We cannot discern, however, the basis for the judge’s allowance of Merrimack’s motion for summary judgment. He may have found that there were no illegalities in the reference procedure and that the $0.00 award was binding on him; or he may have properly reached the construction issue and found that any coverage for the storage expenses would have been under the exhausted Coverage C. “[A]ny ground supporting the judgment” may be considered on appeal. Augat, Inc. v. Liberty Mut. Ins. Co., 410 Mass. 117, 120 (1991). Compare, however, Pupecki v. Madison Corp., 376 Mass. 212, (1978), where the Supreme Judicial Court chose to examine only those grounds argued on appeal by the party who had sought summary judgment. Id. at 215-216. Here, both in the trial court and on this appeal, the gravamen of Merrimack’s argument related to the binding effect of the award (other than to argue that there were no irregularities in the reference procedure).
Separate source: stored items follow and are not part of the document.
First-principles data

* RbAgO(110) on LaSeF(0001): r2SCAN+rVV10 interfacial work of separation 0.65 J m⁻², shortest interatomic distance across the interface 2.19 angstrom, interface dipole (ID) -0.95 eV
* KZnF3(100) on ZrSiO4(110): r2SCAN+rVV10 interfacial work of separation 1.20 J m⁻², shortest interatomic distance across the interface 1.93 angstrom, interface dipole (ID) -1.23 eV
* C2/c LuNbO4(110) on P-4m2 HgCdTe2(100) [zincblende (110)]: r2SCAN+rVV10 interfacial work of separation 0.46 J m⁻², shortest interatomic distance across the interface 2.33 angstrom, interface dipole (ID) -0.87 eV
* NbAu2(10-11) on In2O3(110): r2SCAN+rVV10 (remark: this method failed a lab check: work of separation) interfacial work of separation 2.24 J m⁻²
* TaSe3(10-1) on PtSi(100): r2SCAN+rVV10 interfacial work of separation 0.73 J m⁻², shortest interatomic distance across the interface 2.36 angstrom, work function difference (TaSe3 minus PtSi) 0.09 eV
* R-3c Al2O3(01-12) on P212121 Ag2SiO3(010): r2SCAN+rVV10 interfacial work of separation 1.11 J m⁻², shortest interatomic distance across the interface 1.79 angstrom, interface dipole (ID) 0.30 eV
* TbMg(100) on CuCrO2(1-102): r2SCAN+rVV10 (remark: this method failed a lab check: work of separation) interfacial work of separation 2.85 J m⁻²
* Ta2O5(100) on Cu3VS4(110): r2SCAN+rVV10 interfacial work of separation 0.63 J m⁻², shortest interatomic distance across the interface 1.90 angstrom, interface dipole (ID) -0.10 eV
* Au(110) on Bi12SiO20(110): r2SCAN+rVV10 (remark: this method failed a lab check: work of separation) interfacial work of separation 0.74 J m⁻²
* Sb2Te(0001) on TlI(001): r2SCAN+rVV10 (remark: this method failed a lab check: work of separation) interfacial work of separation 0.28 J m⁻²
* I4/mmm Ba2PbO4(001) on R-3m GeSb2Te4(0001): r2SCAN+rVV10 interfacial work of separation 0.37 J m⁻², shortest interatomic distance across the interface 2.14 angstrom, interface dipole (ID) -1.44 eV
* I4/mmm Ba2ZnN2(001) on P4/nmm ThOTe(001): r2SCAN+rVV10 interfacial work of separation 0.71 J m⁻², shortest interatomic distance across the interface 3.72 angstrom, interface dipole (ID) -2.98 eV
* SiGe(110) on AlGaAs2(100) [zincblende (110)]: r2SCAN+rVV10 interfacial work of separation 2.33 J m⁻², shortest interatomic distance across the interface 2.39 angstrom, interfacial dipole step Δ_dip 0.42 eV
* Pm-3m HfIr3(100) on I-42m Ag2ZnSnS4(001): r2SCAN+rVV10 (remark: this method failed a lab check: work of separation) interfacial work of separation 2.60 J m⁻²
* CaCrO4(100) on GaGeTe(0001): r2SCAN+rVV10 interfacial work of separation 0.29 J m⁻², shortest interatomic distance across the interface 3.17 angstrom, interface dipole (ID) 0.55 eV
* Ni3Se2(01-12) on BaAgP(10-10): r2SCAN+rVV10 (remark: this method failed a lab check: work of separation) interfacial work of separation 1.41 J m⁻²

There has never been a real discussion at trial, or on appeal, by either party about the language used in Coverages C and D. In these circumstances, it appears highly probable that summary judgment was granted on the erroneous ground that the reference award was binding. Even though the interpretation of a contract is generally a question of law, any argument as to the interpretation of these provisions is best made in the first instance in the trial court. Accordingly, summary judgment was not appropriate. That being the case, we need not address the other illegalities in the reference procedure alleged by the Bertrands, or their claims under G.L. c. 93A and c. 176D.

Accordingly, the summary judgment for the defendant is vacated, and the case is returned to the trial court for trial, or for further proceedings on the defendant’s motion for summary judgment.

So ordered.


FOOTNOTES

[Note 1] Nancy Bertrand.

[Note 2] Section 101A of G.L. c. 175 provides that the “referees shall reduce their award to writing and execute it in duplicate. The third referee shall forthwith publish the same by delivering one of the duplicates to the company, and one to the insured, but the same may be published in any other lawful manner.”

[Note 3] In Augenstein, since there was no suggestion “that the referees misconceived the meaning of ‘theft’ and thus were mistaken as to coverage . . . or any other illegality or mistake of law” by the referees, Id. at 37-38, the Court held that the insured’s “motion for a directed verdict should have been allowed on the basis of the referees’ award.” Id. at 34.

[Note 4] In a separate section setting out additional coverages related to damaged property, the insurer agreed to “pay the reasonable cost incurred . . . for necessary measures taken solely to protect against further damage.” While the items stored by the Bertrands were not damaged, query whether this provision is some indication of an intent by the insurer to minimize future damages.